Luftfartsverket has positioned EoR within a safety framework designed to maintain separation and predictability while adding flexibility. For official details on air navigation services and procedure development in Sweden, see Luftfartsverket (LFV).
Benefits for stakeholders
Passengers, airlines, controllers, and local communities can all see advantages:
- Passengers
- Steadier arrival flows and fewer bottlenecks during surges.
- Improved on‑time performance and more predictable gate availability.
- Airlines
- Shorter track miles and reduced holding time → lower fuel burn and costs.
- Supports carriers’ environmental commitments (including use of sustainable aviation fuel (SAF)).
- Air traffic controllers
- Additional sequencing options that preserve safety while improving flexibility.
- Easier peak management when mixing fast jets and slower turboprops.
- Local communities
- Potential for lower emissions due to reduced holding and shorter approaches.
How the system works in practice
- Aircraft with RNP capability get authorization to fly published curved EoR profiles.
- Controllers, aided by iRSM, dynamically assign arrivals to either parallel runway to balance load.
- Curved approaches shorten route distance/time and reduce holding, shrinking queues and smoothing the arrival stream.
- Over time, daily operational data will inform refinements for different weather and traffic scenarios.
Wider context and next steps
Swedavia and Luftfartsverket introduced EoR in October 2025 as part of a long‑term plan to modernize Swedish airspace and improve Arlanda’s performance without adding runway pavement. By moving first in Europe, Stockholm Arlanda sets a model other major airports may study.
Analysts note systemic benefits: VisaVerge.com highlights that policy shifts increasing airside efficiency can ripple through the passenger journey, improving arrival punctuality and easing pressure on ground operations. Fewer late arrivals reduce knock‑on delays for connecting flights, making evening schedules more resilient.
Key takeaways
- Stockholm Arlanda’s adoption of curved approaches under Established on RNP (EoR) is a technical milestone that aims to deliver:
- More arrivals per hour (projected +12.5%),
- Fewer queues and reduced emissions,
- Improved punctuality and operational flexibility.
- The change leverages existing runway infrastructure (two parallel runways at 2,300 meters spacing) and tools such as iRSM.
- Participation requires RNP‑equipped aircraft and a special permit from the operator’s National Supervisory Authority.
- The concept provides a European test case for increasing capacity sustainably without physical runway expansion.

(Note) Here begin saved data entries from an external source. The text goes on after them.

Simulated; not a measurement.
{"formula": "MnInZrF7", "space_group": "Cmcm", "property": "effective masses", "method": {"name": "r²SCAN+U without spin–orbit coupling or phonons, as the bare bands' conductivity masses, averaged over each edge's carriers at 300 K", "program": "The DFT code and BoltzTraP2 26.3.1"}, "notes": ["A carrier's mass is the harmonic mean over directions.", "The distance to the next band is the least at one k-point, among the states within 0.1 eV of the edge.", "The masses are averaged over magnetic domains.", "Spin–orbit coupling on its heavy atoms can change the masses markedly.", "The moments are held in their order, which a real crystal may have lost at 300 K. Another order, even of nearly the same energy, can halve or double a heavy mass.", "These masses can depend strongly on the U, and with the same U two codes differed by a quarter in one of our tests. Real carriers in such a crystal may hop as small polarons, which are left out.", "The remaining notes are on the crystal's structure and ground state.", "In our tests on five chlorides and bromides, the gap in r²SCAN with a U was up to 1.5 eV too narrow. We have tested no fluoride, whose gap may be several eV too narrow.", "r²SCAN+U can choose the wrong magnetic order, or give one to a crystal that really has none."], "caution": "Some of these results are doubtful; see the notes after them.", "values": {"electron_mass_mₑ": 1.2, "electron_masses_by_direction_mₑ": {"along a": 0.85, "along c": 1.3, "along b": 2.0}, "electron_density_of_states_mass_mₑ": 1.9, "effective_density_of_conduction_states_at_300_K_per_cm3": 6.5e+19, "distance_to_the_next_conduction_band_of_its_spin_eV": 0.19, "hole_mass_mₑ": 10, "hole_masses_by_direction_mₑ": {"along c": 7.2, "along b": 12, "along a": 16}, "hole_density_of_states_mass_mₑ": 7.5, "effective_density_of_valence_states_at_300_K_per_cm3": 5.1e+20, "distance_to_the_next_valence_band_of_its_spin_eV": 0.0}, "structure": {"cell": {"a": 6.68, "b": 10.944, "c": 8.29}, "sites": [["Mn", "4c", 0, 0.3082, 0.25], ["In", "4a", 0, 0, 0], ["Zr", "4c", 0, 0.6904, 0.25], ["F", "4c", 0, 0.5042, 0.25], ["F", "8f", 0, 0.3003, 0.506], ["F", "8g", 0.1825, 0.848, 0.25], ["F", "8g", 0.1975, 0.141, 0.25]], "relaxed_in": "r²SCAN+U (U = 1.7 eV on Mn)", "starting_structure": "a calculated one from the Open Quantum Materials Database"}, "ground_state": {"method": "r²SCAN+U", "program": "dft", "energy_above_hull_meV_per_atom": 12, "magnetic_order": "antiferromagnetic", "kind_of_order_is_decided_in_this_method": false}, "notes_on_the_results": {"notes": ["The magnetic cell is twice as large as the crystal's primitive cell. That folds the bands, so the next band can be the same one, brought from another wavevector.", "The remaining notes are on the crystal's structure and ground state.", "The magnetic order is undecided, since the lowest states are too close to rank with confidence."], "on_the_method": {"known_error": "We have no test on magnets or on bands as narrow as its holes', whose masses depend strongly on the functional and the U, and whose real carriers often hop as small polarons."}}, "run_times": {"this_property": ["r²SCAN+U single point with band energies, 8 runs (40 atoms, 72 k-points, spin-polarised): from 51 s (bands at 46 k-points) to 4.0 min (bands at 267 k-points) on 16 vCPUs (AMD EPYC), summing to 20 min.", "BoltzTraP2, band interpolation and Boltzmann transport (40 atoms, 34 bands, 568 irreducible k-points): 13 s on 4 vCPUs (AMD EPYC).", "Together these used 5.5 vCPU-hours."]}}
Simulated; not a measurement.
{"formula": "Pd2Pt6Ga", "space_group": "P4_2/mnm", "property": "orbital make-up of the electronic states", "method": {"name": "r²SCAN, with Löwdin's projections of the states", "program": "our DFT code", "known_error": "In our tests on 61 crystals, our DFT code and VASP agreed within 0.05 eV on a centre and 1 point on a share nine times in ten, but another choice of orbitals often changes a share by 10 to 60% of itself, and typically moves a centre by 0.1 eV, or by 0.3 for an early metal's d and 0.7 for a metal's p."}, "notes": ["Our DFT code projects the states on free atoms' orbitals, made orthogonal by Löwdin's method, and our own script averages over energy, so counts and shares are approximate.", "A shell's centre is the mean energy of the middle 80% of its filled states, over all its element's atoms, and its marks are the means around their 10% and 90% points. Its count includes its share of the bonds, so a formally empty shell has one too.", "Energies are from the Fermi level, and states are counted down to −12 eV, or −17 for Ga 4s and Ga 4p. A shell may have gaps between its marks, so its centre is a mean and needn't be a level. Weight in a distant band can pull a mark far out, and the centre too.", "Densities of states are of both spins, and are converged to about 5%, except beside narrow peaks and in dips. Those at the Fermi level are averaged over about 0.1 eV, so beside a steep edge they take in its tail.", "The rest of the states lies in shells that aren't named, such as most elements' outer s, or in no orbital, as between the atoms. Most metals' empty p shells aren't projected on, so their neighbours' counts and shares take in part of that weight.", "These states are calculated without spin–orbit coupling, which would split Pt 5d."], "structure": {"cell": {"a": 8.317, "c": 3.902}, "sites": [["Pd", "4f", 0.339, 0.339, 0], ["Pt", "4g", 0.334, 0.666, 0], ["Pt", "8i", 0.0034, 0.3305, 0], ["Ga", "2a", 0, 0, 0]], "relaxed_in": "r²SCAN", "starting_structure": "a guess, made by putting other elements into another crystal's structure, and relaxing or resizing it with learned potentials"}, "values": {"filled_shells": {"Pd 4d": {"electrons_per_atom": 9.2, "centre_eV": -2.99, "lower_mark_eV": -5.6, "upper_mark_eV": -0.7}, "Pt 5d": {"electrons_per_atom": 8.9, "centre_eV": -3.29, "lower_mark_eV": -5.9, "upper_mark_eV": -0.7}, "Ga 4s": {"electrons_per_atom": 1.1, "centre_eV": -7.67, "lower_mark_eV": -9.4, "upper_mark_eV": -2.7}, "Ga 4p": {"electrons_per_atom": 2.2, "centre_eV": -4.62, "lower_mark_eV": -7.2, "upper_mark_eV": -1.6}}, "states_at_the_fermi_level_per_eV_per_atom": 0.98, "mean_states_per_eV_per_atom_in_ranges_from_the_fermi_level": {"−1.5 to 0 eV": 1.28, "−0.3 to 0 eV": 0.92, "0 to 0.3 eV": 0.85, "0 to 1.5 eV": 0.45}, "shares_at_the_fermi_level_percent": {"Pt 5d": 69, "Pd 4d": 22, "Ga 4p": 2, "Ga 4s": 1, "the rest": 7}, "states_at_the_fermi_level_per_eV_per_atom_of_its_element": {"Pd 4d": 0.96, "Pt 5d": 1.01, "Ga 4s": 0.098, "Ga 4p": 0.14}}, "ground_state": {"method": "r²SCAN", "program": "our DFT code", "energy_above_hull_meV_per_atom": 1, "magnetic_order": "none"}, "notes_on_the_results": {"notes": ["Within 1.5 eV of the Fermi level the density of states, per eV and atom and averaged over about 0.1 eV, is highest (1.78) at −0.85 eV. Within 1.5 eV of the Fermi level it is lowest (0.19) at the upper end of that range."]}, "run_times": {"this_property": ["Our DFT code, r²SCAN single point with density of states (18 atoms, 225 k-points, 1,088-point k-mesh for the density of states): 69 s on 16 vCPUs (Intel Xeon)."]}}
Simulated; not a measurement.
{"formula": "Fr2LiTaTe4", "space_group": "Fddd", "property": "Bader charges", "method": {"name": "r²SCAN+rVV10, with Bader's analysis of the density", "program": "our DFT code", "known_error": "In our tests on over 100 crystals, our DFT code's and VASP's mean charges of an element differed by 0.01 e in the median, and by about 0.3 e at most, in perchlorates, where our DFT code's match a calculation with all the electrons."}, "notes": ["A Bader charge is not an oxidation state: in a salt it's usually smaller, and in an alloy it also counts how the atoms share the space.", "Our own script averages the atoms' charges, and gives any maximum of the density on a bond between two like atoms of a non-metal or metalloid to those atoms.", "The values leave out spin–orbit coupling.", "The remaining notes are on the crystal's structure and ground state.", "Nearly all the compounds of Fr from which the hull is built are copies of like elements' compounds, so a missing competing phase is likelier than usual.", "The gap in r²SCAN+rVV10 is typically 20 to 30% too narrow, by our tests."], "values": {"mean_charges_e": {"Fr": 0.8, "Li": 0.87, "Ta": 1.43, "Te": -0.97}, "mean_basin_volumes_Å3": {"Fr": 46.9, "Li": 3.9, "Ta": 18.8, "Te": 54.6}}, "structure": {"origin_choice": 2, "cell": {"a": 6.576, "b": 14.961, "c": 27.268}, "sites": [["Fr", "16g", 0.125, 0.125, 0.3026], ["Li", "8a", 0.125, 0.125, 0.125], ["Ta", "8b", 0.125, 0.125, 0.625], ["Te", "32h", 0.1078, 0.2751, 0.8202]], "relaxed_in": "r²SCAN+rVV10", "starting_structure": "a guess, made by putting other elements into another crystal's structure, with its cell estimated from like compounds, by learned potentials and a fit to DFT's volumes"}, "ground_state": {"method": "r²SCAN+rVV10", "program": "our DFT code", "energy_above_hull_meV_per_atom": 0, "magnetic_order": "none"}, "run_times": {"this_property": ["Our DFT code, r²SCAN+rVV10 single point with Bader charges (16 atoms, 81 k-points): 48 s on 16 vCPUs (Intel Xeon)."]}}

This Article in a Nutshell
In October 2025 Stockholm Arlanda introduced Established on RNP (EoR), allowing RNP‑equipped aircraft to fly curved approaches to its two parallel runways. Implemented by Swedavia and Luftfartsverket and supported by integrated runway sequence management (iRSM), EoR aims to increase runway throughput, reduce holding and queuing, cut fuel burn and emissions, and improve punctuality. Studies indicate arrivals could rise from 40 to 45 per hour (a 12.5% gain). The system leverages the 2,300‑meter runway separation and requires aircraft equipage, documented aircraft performance, crew training, and special permits from national authorities. The rollout provides a European test case for increasing capacity sustainably without new runway construction.